Assignment =>
For the word "work", count the lines in the records below that include it and give only that number.

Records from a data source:

-*-*-

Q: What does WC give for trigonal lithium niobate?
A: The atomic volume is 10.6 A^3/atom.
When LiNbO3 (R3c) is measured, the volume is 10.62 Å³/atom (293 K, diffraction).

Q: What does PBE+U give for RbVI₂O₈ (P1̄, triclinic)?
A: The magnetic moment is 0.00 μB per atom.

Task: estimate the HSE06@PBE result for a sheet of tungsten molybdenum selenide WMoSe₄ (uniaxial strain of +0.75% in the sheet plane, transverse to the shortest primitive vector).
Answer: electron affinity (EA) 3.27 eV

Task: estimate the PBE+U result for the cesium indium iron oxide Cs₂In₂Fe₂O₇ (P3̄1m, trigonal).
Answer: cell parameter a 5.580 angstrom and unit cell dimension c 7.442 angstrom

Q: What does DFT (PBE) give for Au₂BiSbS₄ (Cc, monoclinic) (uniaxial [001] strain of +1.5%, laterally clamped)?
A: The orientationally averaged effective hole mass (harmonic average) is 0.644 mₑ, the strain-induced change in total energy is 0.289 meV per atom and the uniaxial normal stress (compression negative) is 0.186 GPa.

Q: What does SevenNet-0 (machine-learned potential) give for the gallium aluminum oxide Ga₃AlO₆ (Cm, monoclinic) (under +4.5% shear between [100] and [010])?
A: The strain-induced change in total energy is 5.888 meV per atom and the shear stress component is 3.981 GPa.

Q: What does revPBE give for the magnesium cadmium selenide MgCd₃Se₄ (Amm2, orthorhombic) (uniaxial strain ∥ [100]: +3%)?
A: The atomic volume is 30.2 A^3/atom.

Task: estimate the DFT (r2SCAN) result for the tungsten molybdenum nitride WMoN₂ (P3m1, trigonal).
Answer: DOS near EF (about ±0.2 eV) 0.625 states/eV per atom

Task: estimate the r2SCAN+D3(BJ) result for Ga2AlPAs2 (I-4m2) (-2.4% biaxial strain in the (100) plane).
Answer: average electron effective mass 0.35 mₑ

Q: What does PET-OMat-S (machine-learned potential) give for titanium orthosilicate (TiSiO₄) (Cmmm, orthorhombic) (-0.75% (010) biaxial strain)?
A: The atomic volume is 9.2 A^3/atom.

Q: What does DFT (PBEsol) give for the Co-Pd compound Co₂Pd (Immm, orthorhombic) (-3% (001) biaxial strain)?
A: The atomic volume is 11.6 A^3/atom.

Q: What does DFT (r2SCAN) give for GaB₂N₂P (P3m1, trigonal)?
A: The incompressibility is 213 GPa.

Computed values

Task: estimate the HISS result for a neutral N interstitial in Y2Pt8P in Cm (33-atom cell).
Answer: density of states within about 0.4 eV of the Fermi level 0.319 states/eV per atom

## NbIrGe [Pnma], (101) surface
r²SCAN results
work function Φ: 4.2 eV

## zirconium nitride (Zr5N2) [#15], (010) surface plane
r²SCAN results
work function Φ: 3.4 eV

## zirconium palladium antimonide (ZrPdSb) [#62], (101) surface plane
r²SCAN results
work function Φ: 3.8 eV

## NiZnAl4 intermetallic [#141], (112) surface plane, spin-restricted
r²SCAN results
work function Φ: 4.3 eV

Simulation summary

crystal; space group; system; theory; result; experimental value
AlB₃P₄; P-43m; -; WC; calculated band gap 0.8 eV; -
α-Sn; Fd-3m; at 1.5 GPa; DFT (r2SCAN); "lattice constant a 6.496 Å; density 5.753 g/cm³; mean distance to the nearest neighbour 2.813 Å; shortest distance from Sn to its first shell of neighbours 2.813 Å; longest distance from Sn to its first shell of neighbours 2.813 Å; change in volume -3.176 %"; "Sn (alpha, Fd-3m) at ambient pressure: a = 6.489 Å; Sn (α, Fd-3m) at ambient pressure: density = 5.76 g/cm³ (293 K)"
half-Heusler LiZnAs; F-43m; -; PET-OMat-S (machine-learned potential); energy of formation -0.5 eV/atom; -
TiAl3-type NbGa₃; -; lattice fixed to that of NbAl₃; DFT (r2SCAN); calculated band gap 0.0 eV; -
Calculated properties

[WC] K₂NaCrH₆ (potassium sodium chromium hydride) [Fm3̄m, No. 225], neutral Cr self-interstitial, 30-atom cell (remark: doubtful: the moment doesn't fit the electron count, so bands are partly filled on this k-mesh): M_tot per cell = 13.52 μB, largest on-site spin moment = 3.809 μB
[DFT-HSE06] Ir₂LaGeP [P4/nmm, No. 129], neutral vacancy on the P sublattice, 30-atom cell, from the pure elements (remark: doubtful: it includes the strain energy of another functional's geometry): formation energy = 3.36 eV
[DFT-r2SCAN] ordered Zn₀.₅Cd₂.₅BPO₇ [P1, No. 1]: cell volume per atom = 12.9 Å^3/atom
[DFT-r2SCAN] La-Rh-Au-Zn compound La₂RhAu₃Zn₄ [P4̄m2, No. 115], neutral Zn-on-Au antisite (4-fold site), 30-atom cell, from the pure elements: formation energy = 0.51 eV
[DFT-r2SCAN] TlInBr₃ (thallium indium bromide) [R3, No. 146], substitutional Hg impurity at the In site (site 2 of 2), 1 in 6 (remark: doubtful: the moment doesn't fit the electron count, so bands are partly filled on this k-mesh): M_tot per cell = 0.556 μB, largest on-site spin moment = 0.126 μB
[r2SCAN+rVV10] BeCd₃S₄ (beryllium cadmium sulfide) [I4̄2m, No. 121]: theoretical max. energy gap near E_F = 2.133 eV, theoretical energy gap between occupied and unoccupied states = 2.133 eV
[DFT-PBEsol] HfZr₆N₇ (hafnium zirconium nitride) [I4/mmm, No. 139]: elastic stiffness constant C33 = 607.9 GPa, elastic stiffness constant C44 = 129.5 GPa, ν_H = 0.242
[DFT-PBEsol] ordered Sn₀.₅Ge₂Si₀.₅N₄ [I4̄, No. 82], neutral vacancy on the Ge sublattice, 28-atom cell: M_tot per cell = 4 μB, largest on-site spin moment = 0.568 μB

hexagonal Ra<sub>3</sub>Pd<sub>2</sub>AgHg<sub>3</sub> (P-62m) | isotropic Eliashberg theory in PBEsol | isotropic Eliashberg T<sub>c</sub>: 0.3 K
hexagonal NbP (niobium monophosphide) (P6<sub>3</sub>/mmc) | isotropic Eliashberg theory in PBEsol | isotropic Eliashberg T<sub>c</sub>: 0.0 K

-*-*-

Finished task =>
4